Task statement:
Which lines of the entries below hold the word "along"? Report each of them.

[Opening Data extracts section]

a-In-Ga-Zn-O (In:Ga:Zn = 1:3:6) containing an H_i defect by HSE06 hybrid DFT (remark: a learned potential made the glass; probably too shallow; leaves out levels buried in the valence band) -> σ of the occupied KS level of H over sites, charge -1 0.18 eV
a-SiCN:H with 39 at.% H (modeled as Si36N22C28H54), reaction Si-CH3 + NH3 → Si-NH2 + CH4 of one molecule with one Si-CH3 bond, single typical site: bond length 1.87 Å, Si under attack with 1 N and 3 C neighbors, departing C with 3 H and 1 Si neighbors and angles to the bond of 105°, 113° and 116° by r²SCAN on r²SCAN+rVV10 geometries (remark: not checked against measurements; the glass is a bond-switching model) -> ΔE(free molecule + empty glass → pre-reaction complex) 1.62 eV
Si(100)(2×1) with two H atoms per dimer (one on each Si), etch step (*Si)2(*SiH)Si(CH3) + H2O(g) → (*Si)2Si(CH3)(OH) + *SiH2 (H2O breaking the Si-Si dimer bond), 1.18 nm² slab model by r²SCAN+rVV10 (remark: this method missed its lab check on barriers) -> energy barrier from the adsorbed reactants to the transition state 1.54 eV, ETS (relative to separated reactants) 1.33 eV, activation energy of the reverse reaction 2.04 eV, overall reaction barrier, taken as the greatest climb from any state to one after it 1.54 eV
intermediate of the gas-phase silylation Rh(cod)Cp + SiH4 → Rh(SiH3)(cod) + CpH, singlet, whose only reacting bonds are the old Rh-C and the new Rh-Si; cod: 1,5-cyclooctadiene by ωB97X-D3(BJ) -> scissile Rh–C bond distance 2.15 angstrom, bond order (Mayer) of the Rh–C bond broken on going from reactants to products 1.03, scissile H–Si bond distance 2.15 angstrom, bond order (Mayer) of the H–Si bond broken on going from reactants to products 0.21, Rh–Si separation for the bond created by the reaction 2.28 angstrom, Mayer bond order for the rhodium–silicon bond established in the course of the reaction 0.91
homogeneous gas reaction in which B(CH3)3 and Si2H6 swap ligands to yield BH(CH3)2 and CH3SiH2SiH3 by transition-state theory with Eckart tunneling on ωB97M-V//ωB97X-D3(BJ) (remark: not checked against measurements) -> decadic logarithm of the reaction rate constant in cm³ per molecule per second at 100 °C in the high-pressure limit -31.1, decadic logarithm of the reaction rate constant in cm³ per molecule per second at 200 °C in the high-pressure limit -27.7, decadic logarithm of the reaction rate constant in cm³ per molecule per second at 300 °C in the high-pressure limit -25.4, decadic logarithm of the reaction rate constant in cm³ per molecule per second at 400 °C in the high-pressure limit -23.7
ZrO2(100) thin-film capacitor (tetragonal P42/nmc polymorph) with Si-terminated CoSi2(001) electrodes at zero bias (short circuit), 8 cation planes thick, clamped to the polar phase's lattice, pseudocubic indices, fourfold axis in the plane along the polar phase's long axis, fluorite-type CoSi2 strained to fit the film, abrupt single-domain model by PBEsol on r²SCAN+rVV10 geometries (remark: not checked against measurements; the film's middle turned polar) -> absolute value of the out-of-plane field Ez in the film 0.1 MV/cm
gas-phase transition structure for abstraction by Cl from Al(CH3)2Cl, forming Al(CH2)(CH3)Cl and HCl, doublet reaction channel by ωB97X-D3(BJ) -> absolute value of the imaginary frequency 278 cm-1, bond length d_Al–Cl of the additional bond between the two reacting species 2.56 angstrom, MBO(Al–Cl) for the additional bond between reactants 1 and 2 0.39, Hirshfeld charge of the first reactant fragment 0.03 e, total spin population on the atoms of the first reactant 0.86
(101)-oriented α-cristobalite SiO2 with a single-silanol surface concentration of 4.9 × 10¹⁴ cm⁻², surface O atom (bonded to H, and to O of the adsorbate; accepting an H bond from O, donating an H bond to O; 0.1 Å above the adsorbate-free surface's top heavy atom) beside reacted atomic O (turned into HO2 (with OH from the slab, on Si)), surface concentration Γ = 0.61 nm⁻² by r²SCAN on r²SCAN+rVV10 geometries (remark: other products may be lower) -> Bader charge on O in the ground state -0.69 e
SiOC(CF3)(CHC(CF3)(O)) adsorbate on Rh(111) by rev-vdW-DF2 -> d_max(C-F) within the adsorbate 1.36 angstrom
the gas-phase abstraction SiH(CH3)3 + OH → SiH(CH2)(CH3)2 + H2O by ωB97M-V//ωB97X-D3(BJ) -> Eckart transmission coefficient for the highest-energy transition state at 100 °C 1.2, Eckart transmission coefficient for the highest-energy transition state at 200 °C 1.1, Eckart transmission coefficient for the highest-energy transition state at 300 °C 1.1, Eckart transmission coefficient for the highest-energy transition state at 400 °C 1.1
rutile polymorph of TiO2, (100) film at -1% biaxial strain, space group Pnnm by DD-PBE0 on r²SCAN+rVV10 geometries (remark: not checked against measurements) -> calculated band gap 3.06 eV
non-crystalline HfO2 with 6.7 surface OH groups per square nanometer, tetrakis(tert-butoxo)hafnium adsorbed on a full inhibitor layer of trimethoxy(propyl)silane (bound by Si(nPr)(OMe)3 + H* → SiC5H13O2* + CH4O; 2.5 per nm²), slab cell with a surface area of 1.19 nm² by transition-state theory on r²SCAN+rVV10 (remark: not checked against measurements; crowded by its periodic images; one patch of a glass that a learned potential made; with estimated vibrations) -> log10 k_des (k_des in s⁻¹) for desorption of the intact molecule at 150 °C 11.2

[Closing Data extracts section]
[Opening Data extracts section]

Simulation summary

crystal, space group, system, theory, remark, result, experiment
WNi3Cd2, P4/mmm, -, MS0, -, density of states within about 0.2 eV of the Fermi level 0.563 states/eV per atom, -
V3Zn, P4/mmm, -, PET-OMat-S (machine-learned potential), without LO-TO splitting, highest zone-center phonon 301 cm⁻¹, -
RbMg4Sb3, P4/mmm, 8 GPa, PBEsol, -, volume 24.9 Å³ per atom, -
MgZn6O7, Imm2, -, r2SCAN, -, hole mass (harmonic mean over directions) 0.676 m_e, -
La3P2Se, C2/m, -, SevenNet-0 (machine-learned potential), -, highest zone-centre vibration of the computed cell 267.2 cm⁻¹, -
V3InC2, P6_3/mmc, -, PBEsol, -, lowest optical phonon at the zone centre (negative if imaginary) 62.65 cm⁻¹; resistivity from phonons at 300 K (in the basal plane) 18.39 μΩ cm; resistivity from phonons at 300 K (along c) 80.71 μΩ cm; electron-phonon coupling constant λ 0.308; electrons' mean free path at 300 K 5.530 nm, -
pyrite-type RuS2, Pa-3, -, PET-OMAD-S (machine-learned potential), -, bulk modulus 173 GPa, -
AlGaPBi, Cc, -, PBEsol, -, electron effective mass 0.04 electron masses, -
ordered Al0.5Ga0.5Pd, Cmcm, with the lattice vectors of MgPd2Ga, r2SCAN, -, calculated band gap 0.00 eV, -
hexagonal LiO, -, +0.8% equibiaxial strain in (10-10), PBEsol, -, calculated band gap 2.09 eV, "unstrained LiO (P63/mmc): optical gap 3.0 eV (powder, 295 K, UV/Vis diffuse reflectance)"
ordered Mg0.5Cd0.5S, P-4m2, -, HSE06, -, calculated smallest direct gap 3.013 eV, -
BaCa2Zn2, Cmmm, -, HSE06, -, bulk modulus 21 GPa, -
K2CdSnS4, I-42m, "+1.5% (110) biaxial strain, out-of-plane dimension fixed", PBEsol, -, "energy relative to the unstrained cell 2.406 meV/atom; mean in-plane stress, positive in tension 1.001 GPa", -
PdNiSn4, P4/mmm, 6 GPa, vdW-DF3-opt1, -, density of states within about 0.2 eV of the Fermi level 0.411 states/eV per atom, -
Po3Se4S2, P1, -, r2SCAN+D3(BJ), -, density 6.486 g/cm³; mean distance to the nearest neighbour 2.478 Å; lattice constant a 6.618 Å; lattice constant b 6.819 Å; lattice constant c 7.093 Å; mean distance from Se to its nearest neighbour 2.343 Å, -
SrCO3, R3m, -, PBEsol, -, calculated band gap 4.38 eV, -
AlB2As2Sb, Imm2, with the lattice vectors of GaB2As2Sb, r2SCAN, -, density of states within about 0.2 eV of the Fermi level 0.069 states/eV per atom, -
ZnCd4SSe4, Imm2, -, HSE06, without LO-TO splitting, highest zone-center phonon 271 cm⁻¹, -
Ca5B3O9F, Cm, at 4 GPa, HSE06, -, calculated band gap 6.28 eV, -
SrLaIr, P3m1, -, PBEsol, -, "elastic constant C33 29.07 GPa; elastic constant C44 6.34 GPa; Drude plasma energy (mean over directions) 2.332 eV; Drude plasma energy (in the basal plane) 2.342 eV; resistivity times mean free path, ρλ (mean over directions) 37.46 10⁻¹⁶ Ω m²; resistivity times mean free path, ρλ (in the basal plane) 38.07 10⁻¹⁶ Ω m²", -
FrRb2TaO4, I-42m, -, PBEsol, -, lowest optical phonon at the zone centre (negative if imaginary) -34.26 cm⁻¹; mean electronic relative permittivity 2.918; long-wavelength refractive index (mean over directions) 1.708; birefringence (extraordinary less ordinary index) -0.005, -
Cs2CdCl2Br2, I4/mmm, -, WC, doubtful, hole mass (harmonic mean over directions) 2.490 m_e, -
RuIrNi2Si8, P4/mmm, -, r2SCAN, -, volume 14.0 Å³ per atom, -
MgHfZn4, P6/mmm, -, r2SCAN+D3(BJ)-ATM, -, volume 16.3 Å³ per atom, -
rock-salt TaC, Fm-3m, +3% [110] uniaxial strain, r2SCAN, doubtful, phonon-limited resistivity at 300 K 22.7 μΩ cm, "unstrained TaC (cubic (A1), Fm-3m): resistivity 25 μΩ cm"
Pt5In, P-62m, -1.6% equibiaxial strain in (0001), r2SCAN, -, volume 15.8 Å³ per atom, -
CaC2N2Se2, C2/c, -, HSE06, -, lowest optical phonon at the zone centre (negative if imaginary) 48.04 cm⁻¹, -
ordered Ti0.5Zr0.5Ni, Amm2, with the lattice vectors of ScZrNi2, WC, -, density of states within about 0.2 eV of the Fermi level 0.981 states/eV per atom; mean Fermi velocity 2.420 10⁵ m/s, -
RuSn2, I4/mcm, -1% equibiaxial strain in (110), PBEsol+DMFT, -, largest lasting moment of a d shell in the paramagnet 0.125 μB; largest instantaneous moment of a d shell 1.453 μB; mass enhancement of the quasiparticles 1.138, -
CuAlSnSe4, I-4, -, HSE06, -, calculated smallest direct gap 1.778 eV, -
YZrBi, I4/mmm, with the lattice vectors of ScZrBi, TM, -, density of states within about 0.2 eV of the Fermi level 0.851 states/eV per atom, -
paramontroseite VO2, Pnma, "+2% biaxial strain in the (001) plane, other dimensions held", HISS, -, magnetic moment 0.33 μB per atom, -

[Closing Data extracts section]

Exercise response:
ZrO2(100) thin-film capacitor (tetragonal P42/nmc polymorph) with Si-terminated CoSi2(001) electrodes at zero bias (short circuit), 8 cation planes thick, clamped to the polar phase's lattice, pseudocubic indices, fourfold axis in the plane along the polar phase's long axis, fluorite-type CoSi2 strained to fit the film, abrupt single-domain model by PBEsol on r²SCAN+rVV10 geometries (remark: not checked against measurements; the film's middle turned polar) -> absolute value of the out-of-plane field Ez in the film 0.1 MV/cm
V3InC2, P6_3/mmc, -, PBEsol, -, lowest optical phonon at the zone centre (negative if imaginary) 62.65 cm⁻¹; resistivity from phonons at 300 K (in the basal plane) 18.39 μΩ cm; resistivity from phonons at 300 K (along c) 80.71 μΩ cm; electron-phonon coupling constant λ 0.308; electrons' mean free path at 300 K 5.530 nm, -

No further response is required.